Fare bucket: On award charts that offer different redemption rates for the same city pair based on demand, each potential price is one fare bucket. For example, Delta has five different prices for each award, hence five fare buckets.
Freddie Awards: Awards honoring frequent flyer programs, like the Oscars for airlines.
Full fare: The most expensive cash ticket for a particular city pair, usually allowing more opportunities for upgrades. These are also often called Y fares in economy, C fares in business class, and F fares in first.
Hubs: The main airports at which an airline holds gates. These airports are frequent stopover destinations for connecting domestic flights between less served airports and are typically the gateways for international flights.
Legal connection: A connection is not regarded as a stopover when it is less than four hours domestically and 24 hours internationally.
Maximum permitted mileage (MPM): The maximum number of miles that can be traveled between any city pair. Airlines use these to regulate award tickets involving multiple stopovers. For example, while Cape Town, South Africa, could be regarded as between New York and Dubai, many airlines would not allow this as a stopover because it violates the MPM.
Mileage upgrade: A confirmed upgrade to a cash ticket using miles that is typically accompanied by an additional cash payment but still offers a significant discount on purchasing a business or first class flight outright.
Miles validity: The period after which miles are earned that they remain valid and usable for awards. Some airlines have an expiration date pegged to the original earning date of the miles (i.e. 18 months after the miles are accrued), while others allow the miles to remain valid as long as your account is active.
Non-alliance:: Airlines that do non participate in the three major alliances are regarded as non-alliance. When alliance airlines partner with airlines outside of their alliance, these are non-alliance partners.
Off-peak: Awards offered at a discounted price during periods with less travel congestion.
Partner airline: An airline which allows connecting flights, or codeshares, is a partner airline, but partner airlines also often include alliance partners with reciprocal award earning and redemptions.
Partner award chart: When an airline has one award chart for awards on its own flights and another award chart governing the use of its miles on other airlines available for redemptions.
Point: A currency used by credit cards and some airlines in the place of miles. Points can be redeemed for flights and upgrades in the same way as miles.
Reciprocal earning: When an airline allows you to fly a different airline and still earn miles in the frequent flyer program of the first airline.
Revenue miles: Revenue miles are miles flown on a cash ticket rather than an award ticket.
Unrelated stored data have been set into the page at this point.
First-principles data

revTPSS gives PdSeTe (Pca21) a V/N of 21.6 Å³ per atom. LDA gives CuCs<sub>3</sub>O (P6<sub>3</sub>/mmc) a V/N of 34.5 Å³ per atom.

reactant-complex minimum on the gas-phase potential energy surface for the silylation AlCl₃ + SiH₂Cl₂ → Al(SiHCl₂)Cl₂ + HCl, multiplicity = 1; PBE0-D3(BJ)//ωB97X-D3(BJ) (remark: not checked against measurements); enthalpy at 298 K relative to the separated reactants -45.8 kJ/mol
palladium–bismuth neutral-atom pair in isolation, lowest-energy state found, ratio of the interatomic potential to the unscreened nuclear repulsion; scalar-relativistic r²SCAN (remark: not checked against measurements); screening function (0.9 Å apart) 0.00839; screening function (1 Å apart) 0.00592; screening function (1.1 Å apart) 0.00422
*CH₃F → *CH₃ + *F on t-MoSi₂(112) (tetragonal phase, Si-terminated); harmonic transition-state theory on optB88-vdW//rev-vdW-DF2 (remark: the same calculation in rev-vdW-DF2 missed its lab check on barriers; a structure isn't fully relaxed); log10 of the forward rate constant in s⁻¹ (200 °C) 7.7; log10 of the forward rate constant in s⁻¹ (300 °C) 8.5; log10 of the forward rate constant in s⁻¹ (400 °C) 9.0; log10 of the backward rate constant in s⁻¹ (300 °C, per site at unit coverages) -16.7; log10 of the reaction probability per collision from the gas (300 °C) -3.5
anatase TiO₂ co-doped with 1 Nd substituting for Ti and 1 interstitial H per 8 formula units, most stable of the configurations tested, unstressed, P1 space group; r²SCAN+rVV10 (remark: not checked against measurements); effective coordination number of Nd 5.7; largest displacement of Nd from its ideal site 0.14 Å; largest displacement of O from its ideal site 0.93 Å; mean bond length of H 0.976 Å; shortest bond of H 0.976 Å; effective coordination number of H 1
surface reaction TaCl₂* + H* → TaCl* + HCl* on the Al-terminated Al₃Ta(110) surface; rev-vdW-DF2 (remark: this method missed its lab check; only an estimate, as no saddle converged); activation barrier from the separately adsorbed reactants 1.96 eV
m-HfO₂, Si(Hf)–Si(Hf) complex, charge 0, C1 symmetry, local vibrational mode: the 2nd highest of 2, mainly a stretch of O-Si; DFT (r2SCAN) (remark: may lie within the host's longitudinal optical band); share of the mode's kinetic energy (on an O 1.66 Å from the defect's Si) 0.51; share of the mode's kinetic energy (on the defect's Si with the shorter distance to its nearest O) 0.29; share of the mode's kinetic energy (on an O 1.67 Å from the defect's Si) 0.03; share of the mode's kinetic energy (on an O 1.71 Å from the defect's Si) 0.03
RhSi [Pnma], Nᵢ defect, in equilibrium with NH₃ and H₂ at 1 bar each, compound phases excluded; DFT (r2SCAN) (remark: not checked against measurements); log10 of the solubility in N atoms per host atom (100 °C) -36.1; log10 of the solubility in N atoms per host atom (400 °C) -19.7; log10 of the solubility in N atoms per host atom (800 °C) -11.9
gas-phase ion-pair formation e⁻ + SeCl(OMe) → Se(OMe)⁺ + Cl⁻ + e⁻; PBE0-D3(BJ)//ωB97X-D3(BJ) (remark: not checked against measurements); thermochemical threshold energy at 0 K 7.86 eV
gas-phase reaction CF → C + F; ωB97M-V//PBE0-D3(BJ); bond dissociation enthalpy at 298 K 556.7 kJ/mol; Gibbs energy of reaction at 298 K and 1 bar 526 kJ/mol; Gibbs energy of reaction at 500 K and 1 bar 504 kJ/mol; Gibbs energy of reaction at 700 K and 1 bar 482 kJ/mol
film of HfO₂ on SiO₂-covered Si(001), interstitial H (charge -1; 7.4 Å into the Si from the Si/SiO2 interface at the channel's lower face; nearest its centre are H at 0.0 Å, Si at 1.7 Å and Si at 2.4 Å) in a stack; PBEsol on HSE06 geometries (remark: atoms' shifts narrowly missed their lab check; one small model of the interface); initial-state Si 2p binding-energy shift caused by the defect (one atom 1.7 Å from the defect's centre) -0.40 eV; initial-state Si 2p binding-energy shift caused by the defect (one atom 2.4 Å from the defect's centre) -0.31 eV; initial-state Si 2p binding-energy shift caused by the defect (mean over 2 atoms 2.5 Å from the defect's centre) -0.28 eV; initial-state Si 2p binding-energy shift caused by the defect (one atom 2.6 Å from the defect's centre) -0.40 eV; initial-state Si 2p binding-energy shift caused by the defect (mean over 2 atoms 2.7 Å from the defect's centre) -0.34 eV; initial-state Si 2p binding-energy shift caused by the defect (one atom 2.8 Å from the defect's centre) -0.22 eV
(111) SrF₂, reaction SrH* + F* + H2(g) → SrH2* + HF(g) at a top Sr atom (originally bonded to 7 F), lateral cell area of 1.29 nm²; r²SCAN+rVV10 (remark: not checked against measurements); reaction energy of the ligand's uptake 2.53 eV
Sc-doped wurtzite AlN with Sc on 41.7% of cation sites, confined to alternate (0001) planes, zero stress, Al₂₈Sc₂₀N₄₈ supercell, homogeneous polarization switching via the layered hexagonal phase; r²SCAN+rVV10; spontaneous polarization (half the charge switched along c) 111.2 μC/cm²; mean travel of the anions relative to the cations 1.122 Å; effective charge of an anion over its travel -2.95 e
amorphous SiO2 with 4.1 OH per nm², reaction OH* + Hhfac → hfac* + H2O (Hhfac = hexafluoroacetylacetone (enol)), 1.45 nm² cell, gas at 10 Pa; transition-state theory on r²SCAN+rVV10 (remark: this method missed its lab check on sticking probabilities; one patch of a glass that a learned potential made; the slab has a lower form); Arrhenius activation energy of the reaction from the adsorbed state (250 °C) 1.05 eV; log10 of the prefactor of the reaction from the adsorbed state in s⁻¹ (250 °C) 10.7; log10 of the rate constant of the reaction from the adsorbed state in s⁻¹ (250 °C) 0.6; log10 of the reverse rate constant in s⁻¹ (250 °C) 4.8; log10 of the reaction probability per collision (250 °C) -9.9
reaction Ni(tmeda)Cl* → NiCl* + tmeda* on Al/Ni-terminated NiAl(110), tmeda: tetramethylethylenediamine; rev-vdW-DF2 (remark: this method missed its lab check); activation barrier from the adsorbed reactant 0.62 eV
gas-phase dissociative electron attachment e⁻ + AcOnBu → CH3C(O)OCH2⁻ + nPr, parent molecule: butyl acetate; PBE0-D3(BJ)//ωB97X-D3(BJ) (remark: not checked against measurements); thermochemical threshold energy at 0 K 3.21 eV
4H-SiC, Ag(Si) defect, 4H, Si(h) site, neutral charge state, 3 unpaired electrons, defect concentration 1×10²⁰ cm⁻³; r²SCAN + T-matrix and Boltzmann transport (remark: this method missed its lab check; leaves out scattering by the defect's spin or reorientation); mean phonon-defect scattering rate from the force-constant change alone (2 THz) 0.21 ns⁻¹; mean phonon-defect scattering rate from the force-constant change alone (3 THz) 1.2 ns⁻¹; mean phonon-defect scattering rate from the force-constant change alone (4 THz) 4.7 ns⁻¹; mean phonon-defect scattering rate from the force-constant change alone (6 THz) 90 ns⁻¹; mean phonon-defect scattering rate from the force-constant change alone (8 THz) 130 ns⁻¹; mean phonon-defect scattering rate from the force-constant change alone (12 THz) 88 ns⁻¹
amorphous TiO₂ film surface with an areal OH density of 4.1/nm², reaction Hacac → acac* + H* (by O-H scission; Hacac = acetylacetone (enol)), lateral cell area: 1.46 nm²; r²SCAN+rVV10 (remark: not checked against measurements; one patch of a glass that a learned potential made); reaction energy (from the separated reactants to the adsorbed products) -1.39 eV
cubic Y₂O₃ [Ia-3], W(Y) defect, 8a site, 6-fold coordinated by O, average neighbour distance 2.28 Å, with elemental reservoirs; hybrid DFT (HSE06) (remark: a hybrid suits this metal reservoir poorly; not checked against measurements); formation energy with Fermi level at valence band top (charge -1) 12.46 eV
gaseous CoH(CO)2, name: dicarbonylhydridocobalt; ωB97M-V without VV10//ωB97X-D3(BJ); dipole moment 2.50 D
wurtzite-structure AlN containing 12.5 at.% magnesium and 12.5 at.% zirconium relative to total cations, zero external stress, random alloy modelled by one Al₃₆Mg₆Zr₆N₄₈ SQS; DFT (PBEsol); static permittivity perpendicular to c (at fixed strain) 9.58; static permittivity along c (at fixed strain) 13.79
gaseous Ti(OEt)3⁺, singlet, cation of: triethoxotitanium; ωB97X-D3(BJ); Hirshfeld charge on the Ti atom 0.93 e; Hirshfeld charge on each ethoxo ligand 0.02 e
amorphous Al2O3 on amorphous In3GaZn2O8, Ga atom (bonded to 4 O at 1.81 to 1.90 Å; 0.4 Å into the amorphous In3GaZn2O8 from the interface) in a stack; r²SCAN ΔSCF on HSE06 geometries (remark: atoms' shifts narrowly missed their lab check; one small model of the interface); core-level Ga 2p binding-energy shift (relative to the mean line inside the amorphous In3GaZn2O8) -0.04 eV
Mo₂N [I4₁/amd], Taᵢ defect; PBEsol on r²SCAN geometries (remark: not checked against measurements; the host's order may not be its lowest; the perfect host can distort, which makes this less sure; the whole cell distorts, so it may depend on the cell's size; a lower, rearranged form of the interstitial may be missing; it pushes an atom of Mo off its site); solution energy (against bulk Ta) 6.10 eV
reaction MoO2(acac)* → MoO(acac)* + O* on Mo(110), acac: acetylacetonate; harmonic transition-state theory on rev-vdW-DF2 (remark: this method missed its lab check on barriers; the barrier may be too low, as DFT didn't follow the whole path); log10 of the forward rate constant in s⁻¹ (200 °C) 10.4; log10 of the forward rate constant in s⁻¹ (300 °C) 10.9; log10 of the forward rate constant in s⁻¹ (400 °C) 11.3; log10 of the backward rate constant in s⁻¹ (300 °C, per site at unit coverages) 2.6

These miles are eligible for earning both airline miles and status-qualifying miles.
Revenue-based loyalty program: A frequent flyer program that does not award miles or points based on the number of miles a member travels, but rather the amount of money they spend on their cash tickets.
Round-the-world: A special type of ticket and award pricing that is not based on the destinations visited but the total number of miles traveled that includes a preset number of flights and stopovers.
Short-haul: An international flight that is similar in length to a U.S. domestic flight. These typically only arise in regions with many smaller countries close together, such as Southeast Asia and Western Europe, though a flight between the Northeastern U.S. and Montreal or Toronto, or a flight between the Southeastern U.S. and the Caribbean would also qualify.
Status-qualifying miles: Miles flown, or occasionally miles earned through credit card purchases, that count toward annual elite status qualification requirements.
Status bonus: A percentage increase bestowed upon elite status holders on all miles earning through flying.
Zone-based: An itinerary or award chart price tied to the parts of the world the award travels to and from. For instance an award between North American and the Caribbean would incur a different price than an award between North American and South America, even if both itineraries covered the same number of miles.